Markov process, stochastic differential equations, Fokker-Planck equation, Langevin equation, kinetic Ising model, phase ordering, Glauber and Kawasaki dynamics.
Dynamic scaling: examples of time evolution of interfaces in experiments and discrete models, roughness, growth and dynamical exponents. Dynamical universality classes in growth: random deposition, Edwards-Wilkinson equation, Kardar-Parisi-Zhang equation.
Cellular automata and self-organized criticality, game of life, sand piles, BTW model, asymmetric exclusion model and other traffic problems.
Network theory: Erdös-Rényiho model, small worlds, scale-free networks, robustness of networks, examples: internet, social networks, power grids, multi-agent systems.
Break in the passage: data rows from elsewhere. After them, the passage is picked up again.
Relaxed structures: Pnma LaBO3(100) on Pnma Sr2Si(001)

1 cell of LaBO3(100) on 1 of Sr2Si(001), with [010] along [010]; the film is strained by +0.2% and −1.8% in the plane and +1.2% along its normal. The learned potential PET-MAD placed the film on the substrate, for up to three pairs of terminations. DFT then relaxed up to 6 Å on each side of the interface, with the rest of the substrate held and the rest of the film rigid, and the same atoms of each slab alone.

The interface (14 B, 14 La, 42 O, 10 Si and 20 Sr atoms), relaxed in r2SCAN+rVV10:
100
Lattice="5.1204 0 0 0 8.0908 0 0 0 57.6" pbc="T T F"
Sr 3.841 3.73 7.088
Sr 1.273 7.057 7.72
Si 1.279 2.076 7.869
Sr 3.838 1.156 9.456
Si 3.834 6.065 9.509
Sr 1.278 4.011 10.3
Sr 1.283 8.001 11.752
Si 3.84 2.051 12.46
Sr 3.84 5.275 12.697
Sr 1.28 2.816 14.186
Si 1.28 6.04 14.423
Sr 3.84 0.155 15.118
Sr 3.84 4.2 16.545
Si 1.28 1.994 17.24
Sr 1.28 6.861 17.477
Sr 3.84 1.23 18.966
Si 3.84 6.096 19.203
Sr 1.28 3.891 19.898
Sr 1.28 7.936 21.325
Si 3.84 2.051 22.02
Sr 3.84 5.275 22.257
Sr 1.28 2.816 23.746
Si 1.28 6.04 23.983
Sr 3.842 0.132 24.666
Sr 3.85 4.148 26.096
Si 1.292 2.014 26.839
Sr 1.289 6.954 27.024
Sr 3.853 1.036 28.629
Si 3.852 6.038 28.671
Sr 1.295 4.218 29.265
O 3.871 1.454 31.038
B 3.863 2.817 31.104
O 2.674 3.498 31.185
O 5.045 3.508 31.194
La 3.859 5.677 31.846
La 1.299 1.612 32.051
O 1.305 5.537 32.743
B 1.302 6.893 32.879
O 0.116 7.588 32.89
O 2.485 7.593 32.889
O 2.679 2.361 33.943
O 5.047 2.36 33.945
B 3.863 3.07 33.912
O 3.864 4.429 33.999
La 3.862 0.237 34.833
La 1.304 4.304 34.908
O 1.304 0.383 35.757
O 0.121 6.414 35.837
O 2.487 6.414 35.837
B 1.304 7.114 35.855
B 3.864 2.845 36.832
O 2.676 3.54 36.848
O 5.052 3.54 36.848
O 3.864 1.488 36.933
La 3.865 5.666 37.769
La 1.303 1.621 37.864
O 1.302 5.533 38.701
B 1.304 6.89 38.801
O 0.117 7.587 38.786
O 2.493 7.583 38.783
O 2.676 2.367 39.792
O 5.051 2.369 39.791
B 3.863 3.063 39.772
O 3.862 4.42 39.865
La 3.863 0.243 40.709
La 1.304 4.288 40.8
O 1.302 0.375 41.645
O 0.116 6.412 41.718
O 2.492 6.416 41.723
B 1.303 7.109 41.74
B 3.864 2.845 42.709
O 2.676 3.54 42.725
O 5.052 3.54 42.725
O 3.864 1.488 42.81
La 3.865 5.666 43.647
La 1.303 1.621 43.742
O 1.302 5.533 44.578
B 1.304 6.89 44.678
O 0.117 7.587 44.663
O 2.493 7.583 44.66
O 2.68 2.378 45.674
O 5.048 2.381 45.673
B 3.863 3.081 45.657
O 3.861 4.44 45.751
La 3.863 0.255 46.561
La 1.305 4.307 46.733
O 1.303 0.391 47.472
O 0.115 6.426 47.573
O 2.493 6.427 47.57
B 1.304 7.107 47.602
O 3.869 1.518 48.638
B 3.865 2.893 48.614
O 2.673 3.563 48.667
O 5.052 3.571 48.669
La 1.297 1.518 49.47
La 3.862 5.843 49.593
O 2.477 7.688 50.335
O 1.314 5.597 50.414
O 0.13 7.681 50.354
B 1.306 6.949 50.458

The strained slab of Pnma LaBO3(100) alone (14 B, 14 La and 42 O atoms), relaxed in r2SCAN+rVV10:
70
Lattice="5.1204 0 0 0 8.0908 0 0 0 33.6" pbc="T T F"
O 3.921 1.57 7.116
B 3.894 2.921 7.091
O 2.713 3.641 7.195
O 5.056 3.673 7.203
La 1.314 1.817 7.964
La 3.875 5.574 8.078
O 1.328 5.583 8.903
B 1.319 6.958 8.927
O 0.125 7.624 8.882
O 2.504 7.64 8.87
O 2.69 2.408 9.983
O 5.069 2.407 9.982
B 3.88 3.086 9.968
O 3.881 4.459 10.104
La 3.877 0.284 10.827
La 1.319 4.327 11.005
O 1.318 0.418 11.788
O 0.133 6.451 11.883
O 2.503 6.451 11.88
B 1.318 7.15 11.893
B 3.878 2.86 12.88
O 2.69 3.556 12.896
O 5.066 3.555 12.896
O 3.878 1.503 12.98
La 3.879 5.681 13.817
La 1.317 1.636 13.912
O 1.316 5.548 14.749
B 1.318 6.906 14.848
O 0.131 7.602 14.834
O 2.506 7.599 14.831
O 2.69 2.382 15.839
O 5.065 2.384 15.839
B 3.877 3.078 15.819
O 3.876 4.436 15.912
La 3.877 0.259 16.757
La 1.318 4.304 16.848
O 1.315 0.391 17.693
O 0.13 6.427 17.766
O 2.506 6.431 17.77
B 1.317 7.124 17.788
B 3.878 2.86 18.757
O 2.69 3.556 18.773
O 5.066 3.555 18.773
O 3.878 1.503 18.858
La 3.879 5.681 19.694
La 1.317 1.636 19.789
O 1.316 5.548 20.626
B 1.318 6.906 20.726
O 0.131 7.602 20.711
O 2.506 7.599 20.708
O 2.694 2.394 21.721
O 5.062 2.396 21.721
B 3.877 3.097 21.704
O 3.874 4.456 21.799
La 3.877 0.271 22.609
La 1.318 4.322 22.78
O 1.317 0.406 23.52
O 0.129 6.442 23.621
O 2.506 6.442 23.618
B 1.318 7.122 23.649
O 3.883 1.534 24.685
B 3.878 2.908 24.662
O 2.687 3.578 24.715
O 5.066 3.586 24.717
La 1.311 1.533 25.518
La 3.875 5.858 25.641
O 0.143 7.697 26.402
O 2.491 7.703 26.382
O 1.327 5.612 26.462
B 1.319 6.965 26.506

Combinatorial Optimization: P-NP-NP complete problems, simulated annealing. Applications: spin glasses, traveling salesman problem, K-SAT.
Annotation
We introduce new trends in applications of equilibrium and nonequilibrium statistical physics, which applies also in many non-traditional areas which are usually called "complexity science". First we explain the critical behavior in the equilibrium case, including the methods of calculations for model systems. After explaining the fundamentals of stochastic processes, we will deal with selected problems of nonequilibrium statistical physics and complex systems: dynamical scaling, cellular automata, random networks, optimization problems.
For the 4th and 5th year of the TF study.